A single block brake having asbestos lining without brass wires subjected to a torque capacity of 250 N-m is shown in fig. The brake drum rotates at 100 rpm.

Calculate

(i) actuating force and the hinge-pin reaction for clockwise rotation of the drum;

(ii) rate of heat generated during the braking action

(iii) dimensions of the block

(iv) check whether the brake is self-energizing

Given Data:

Brake Drum radius $R=200m$

Torque $Mt=250Nm$

Speed-100rpm

Assumptions - short shoe brake $(2 \theta=45$, projected area $A=b(2 R \sin \theta),$ $\theta=45 / 2, \mu=0.35$ and $p=1 M P a$ for low intensity brake having asbestos lining without brass wires [PSG 7.97]

Solution:

1) Pin reactions for clockwise rotation of drum

Braking torque, $Mt =\mathrm{FD} / 2,$ but $\mathrm{F}=\mu \mathrm{N}, \therefore 250=0.35 \mathrm{N} \times 0.2, \mathrm{N}=3.571 \mathrm{kN}$

Taking moment at pin,

$\mu \mathrm{N}(50)+\mathrm{P}(500)-\mathrm{N}(200)=0$

$0.35(3.5)(50)+\mathrm{P}(500)-3.57(200)=0$

$\mathrm{P}=1.31 \mathrm{kN}$

The reactions are

Horizontal reaction at pin, $\mathrm{H}=\mu \mathrm{N}=0.35(3.57)=1.250 \mathrm{kN}$ ,

Vertical reaction at pin, $\mathrm{V}=\mathrm{N}-\mathrm{P}=3.57-1.31=2.26 \mathrm{kN}$

Resultant reaction at pin, $\mathrm{R}=2.6 \mathrm{kN}$

2) Heat generation rate (for maximum velocity)

____________

• _Prompt 1_: According to the text on the single block brake, at what speed does the brake drum rotate?
• _Prompt 2_: List the three pin reactions (horizontal, vertical and resultant) given in the text on the single block brake, each with its final value in kN.

____________

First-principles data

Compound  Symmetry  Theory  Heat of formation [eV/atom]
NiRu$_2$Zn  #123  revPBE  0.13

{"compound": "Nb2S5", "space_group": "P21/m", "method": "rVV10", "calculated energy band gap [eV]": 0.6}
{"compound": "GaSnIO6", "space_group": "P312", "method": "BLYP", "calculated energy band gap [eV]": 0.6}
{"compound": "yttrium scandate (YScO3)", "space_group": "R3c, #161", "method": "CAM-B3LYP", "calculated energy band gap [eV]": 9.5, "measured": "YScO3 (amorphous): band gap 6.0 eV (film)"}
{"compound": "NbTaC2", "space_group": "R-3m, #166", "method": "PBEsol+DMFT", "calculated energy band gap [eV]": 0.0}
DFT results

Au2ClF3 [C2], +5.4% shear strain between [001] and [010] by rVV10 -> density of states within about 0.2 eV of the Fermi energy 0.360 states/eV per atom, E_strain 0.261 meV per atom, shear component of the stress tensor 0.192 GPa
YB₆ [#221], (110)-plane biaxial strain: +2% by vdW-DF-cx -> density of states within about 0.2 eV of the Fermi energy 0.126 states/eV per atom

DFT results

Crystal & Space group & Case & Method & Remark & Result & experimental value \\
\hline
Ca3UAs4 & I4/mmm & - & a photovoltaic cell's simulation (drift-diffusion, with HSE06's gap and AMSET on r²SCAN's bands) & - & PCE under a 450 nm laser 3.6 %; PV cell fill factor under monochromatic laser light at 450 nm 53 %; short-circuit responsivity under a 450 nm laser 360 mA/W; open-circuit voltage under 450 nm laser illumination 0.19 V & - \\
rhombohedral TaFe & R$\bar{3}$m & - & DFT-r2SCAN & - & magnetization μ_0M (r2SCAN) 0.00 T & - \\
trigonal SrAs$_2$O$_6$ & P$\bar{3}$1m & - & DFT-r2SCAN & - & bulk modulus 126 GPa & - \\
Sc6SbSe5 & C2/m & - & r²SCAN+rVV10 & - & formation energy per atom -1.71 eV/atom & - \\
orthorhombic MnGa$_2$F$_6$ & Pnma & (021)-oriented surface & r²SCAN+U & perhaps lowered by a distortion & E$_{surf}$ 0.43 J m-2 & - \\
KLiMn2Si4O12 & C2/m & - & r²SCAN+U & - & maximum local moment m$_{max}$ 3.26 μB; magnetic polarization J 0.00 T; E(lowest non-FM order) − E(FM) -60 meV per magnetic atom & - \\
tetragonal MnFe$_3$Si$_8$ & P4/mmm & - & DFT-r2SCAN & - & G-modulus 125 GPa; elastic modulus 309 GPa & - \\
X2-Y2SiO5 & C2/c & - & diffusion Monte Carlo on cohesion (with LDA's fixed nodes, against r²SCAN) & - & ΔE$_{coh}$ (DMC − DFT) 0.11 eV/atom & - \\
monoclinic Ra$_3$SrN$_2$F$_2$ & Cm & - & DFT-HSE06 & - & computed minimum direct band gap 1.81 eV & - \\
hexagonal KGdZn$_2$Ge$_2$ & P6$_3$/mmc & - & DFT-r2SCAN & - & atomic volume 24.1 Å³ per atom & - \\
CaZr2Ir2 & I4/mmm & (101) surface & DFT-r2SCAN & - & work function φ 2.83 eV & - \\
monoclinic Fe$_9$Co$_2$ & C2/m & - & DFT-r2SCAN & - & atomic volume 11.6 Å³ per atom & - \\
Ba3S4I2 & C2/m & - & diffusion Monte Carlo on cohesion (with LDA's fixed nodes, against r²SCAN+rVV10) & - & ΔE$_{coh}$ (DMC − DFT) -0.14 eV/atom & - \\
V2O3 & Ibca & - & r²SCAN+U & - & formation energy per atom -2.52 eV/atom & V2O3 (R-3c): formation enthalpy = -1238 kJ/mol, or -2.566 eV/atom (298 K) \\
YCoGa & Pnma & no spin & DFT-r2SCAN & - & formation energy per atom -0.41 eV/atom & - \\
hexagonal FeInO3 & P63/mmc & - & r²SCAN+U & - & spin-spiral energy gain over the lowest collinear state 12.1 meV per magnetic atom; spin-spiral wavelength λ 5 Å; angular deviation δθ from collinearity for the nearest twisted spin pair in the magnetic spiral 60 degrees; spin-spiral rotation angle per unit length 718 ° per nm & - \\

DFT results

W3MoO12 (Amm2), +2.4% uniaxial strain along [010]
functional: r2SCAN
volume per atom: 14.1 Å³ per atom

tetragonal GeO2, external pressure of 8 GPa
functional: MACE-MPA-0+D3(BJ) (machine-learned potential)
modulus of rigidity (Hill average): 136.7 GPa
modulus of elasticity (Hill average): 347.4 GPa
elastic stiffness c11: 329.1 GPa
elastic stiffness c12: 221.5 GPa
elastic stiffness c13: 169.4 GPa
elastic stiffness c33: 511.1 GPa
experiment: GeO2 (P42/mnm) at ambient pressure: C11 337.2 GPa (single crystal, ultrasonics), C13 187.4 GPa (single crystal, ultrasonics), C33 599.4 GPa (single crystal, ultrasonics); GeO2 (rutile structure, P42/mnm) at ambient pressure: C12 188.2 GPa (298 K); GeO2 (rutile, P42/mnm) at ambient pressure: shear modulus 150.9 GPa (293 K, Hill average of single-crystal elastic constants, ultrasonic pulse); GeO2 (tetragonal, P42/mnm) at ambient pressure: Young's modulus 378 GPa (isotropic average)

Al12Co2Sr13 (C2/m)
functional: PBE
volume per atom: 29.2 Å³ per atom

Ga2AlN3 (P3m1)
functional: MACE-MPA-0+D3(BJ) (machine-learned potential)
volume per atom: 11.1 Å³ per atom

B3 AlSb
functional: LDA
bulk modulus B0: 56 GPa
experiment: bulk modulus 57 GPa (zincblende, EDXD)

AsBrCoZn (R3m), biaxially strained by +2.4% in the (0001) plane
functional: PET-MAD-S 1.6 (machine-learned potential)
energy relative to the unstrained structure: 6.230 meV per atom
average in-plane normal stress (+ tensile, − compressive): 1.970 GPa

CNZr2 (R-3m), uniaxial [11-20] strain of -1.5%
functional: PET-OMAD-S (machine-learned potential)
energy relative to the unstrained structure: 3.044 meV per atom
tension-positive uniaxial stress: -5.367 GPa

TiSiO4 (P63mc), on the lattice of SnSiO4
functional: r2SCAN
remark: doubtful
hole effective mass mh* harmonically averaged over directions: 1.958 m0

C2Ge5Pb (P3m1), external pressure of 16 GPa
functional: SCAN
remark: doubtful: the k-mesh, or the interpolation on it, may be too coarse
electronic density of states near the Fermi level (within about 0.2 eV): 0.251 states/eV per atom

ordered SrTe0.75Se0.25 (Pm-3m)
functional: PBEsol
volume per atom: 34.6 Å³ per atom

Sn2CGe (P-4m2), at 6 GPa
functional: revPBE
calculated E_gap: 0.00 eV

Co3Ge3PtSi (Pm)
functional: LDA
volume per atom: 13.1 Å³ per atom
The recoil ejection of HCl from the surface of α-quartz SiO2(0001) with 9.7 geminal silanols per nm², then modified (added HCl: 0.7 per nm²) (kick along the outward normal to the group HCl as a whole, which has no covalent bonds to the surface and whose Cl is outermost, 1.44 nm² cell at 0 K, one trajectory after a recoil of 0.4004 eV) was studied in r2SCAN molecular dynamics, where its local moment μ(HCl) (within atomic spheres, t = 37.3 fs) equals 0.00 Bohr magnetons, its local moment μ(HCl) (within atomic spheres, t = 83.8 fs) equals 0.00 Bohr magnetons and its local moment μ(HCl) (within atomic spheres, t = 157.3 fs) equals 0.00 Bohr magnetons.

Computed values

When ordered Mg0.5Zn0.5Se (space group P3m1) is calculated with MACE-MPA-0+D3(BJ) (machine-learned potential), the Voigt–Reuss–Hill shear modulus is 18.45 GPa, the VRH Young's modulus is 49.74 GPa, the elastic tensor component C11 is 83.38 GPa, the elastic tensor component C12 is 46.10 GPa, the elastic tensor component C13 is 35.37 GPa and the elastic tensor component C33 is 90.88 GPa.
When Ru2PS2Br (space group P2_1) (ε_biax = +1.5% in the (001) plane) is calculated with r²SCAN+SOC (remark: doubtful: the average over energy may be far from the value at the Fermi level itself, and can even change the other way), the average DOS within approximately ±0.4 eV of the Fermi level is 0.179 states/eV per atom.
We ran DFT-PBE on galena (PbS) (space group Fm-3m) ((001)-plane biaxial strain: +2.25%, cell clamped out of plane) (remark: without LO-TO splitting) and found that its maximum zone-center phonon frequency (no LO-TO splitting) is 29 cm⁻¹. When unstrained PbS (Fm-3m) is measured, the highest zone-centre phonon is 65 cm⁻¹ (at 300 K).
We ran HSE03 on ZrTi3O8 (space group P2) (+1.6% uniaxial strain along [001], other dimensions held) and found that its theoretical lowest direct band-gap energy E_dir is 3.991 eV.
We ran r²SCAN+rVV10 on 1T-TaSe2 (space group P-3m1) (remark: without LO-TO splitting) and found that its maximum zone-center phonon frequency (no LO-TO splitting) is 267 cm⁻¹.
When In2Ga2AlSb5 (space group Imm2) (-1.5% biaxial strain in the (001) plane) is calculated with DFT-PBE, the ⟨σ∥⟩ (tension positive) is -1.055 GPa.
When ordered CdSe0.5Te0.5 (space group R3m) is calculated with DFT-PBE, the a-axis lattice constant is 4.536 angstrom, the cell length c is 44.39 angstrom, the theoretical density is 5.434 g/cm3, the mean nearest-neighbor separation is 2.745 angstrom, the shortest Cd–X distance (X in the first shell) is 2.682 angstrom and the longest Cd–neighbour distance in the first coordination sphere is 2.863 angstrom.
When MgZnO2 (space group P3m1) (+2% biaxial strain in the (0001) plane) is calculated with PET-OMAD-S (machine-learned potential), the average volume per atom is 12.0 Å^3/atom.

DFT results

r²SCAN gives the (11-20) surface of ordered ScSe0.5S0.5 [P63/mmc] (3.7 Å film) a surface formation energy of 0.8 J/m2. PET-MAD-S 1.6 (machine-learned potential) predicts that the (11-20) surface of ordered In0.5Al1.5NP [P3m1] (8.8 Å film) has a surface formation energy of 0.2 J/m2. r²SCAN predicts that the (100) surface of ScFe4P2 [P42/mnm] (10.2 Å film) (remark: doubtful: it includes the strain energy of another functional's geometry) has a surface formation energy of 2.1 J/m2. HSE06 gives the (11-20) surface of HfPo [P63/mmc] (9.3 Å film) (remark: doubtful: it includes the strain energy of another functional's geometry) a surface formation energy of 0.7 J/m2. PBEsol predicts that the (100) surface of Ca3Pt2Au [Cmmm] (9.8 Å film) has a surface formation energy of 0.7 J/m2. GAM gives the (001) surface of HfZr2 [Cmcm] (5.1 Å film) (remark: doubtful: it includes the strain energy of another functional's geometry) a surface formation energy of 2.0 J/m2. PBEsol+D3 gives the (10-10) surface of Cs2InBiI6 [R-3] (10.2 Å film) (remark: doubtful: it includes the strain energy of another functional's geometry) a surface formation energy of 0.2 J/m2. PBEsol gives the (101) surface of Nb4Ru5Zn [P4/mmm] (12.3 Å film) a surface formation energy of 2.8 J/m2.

____________

• _Answer space 1_: 100 rpm

• _Answer space 2_:
- Horizontal reaction at pin, H: 1.250 kN
- Vertical reaction at pin, V: 2.26 kN
- Resultant reaction at pin, R: 2.6 kN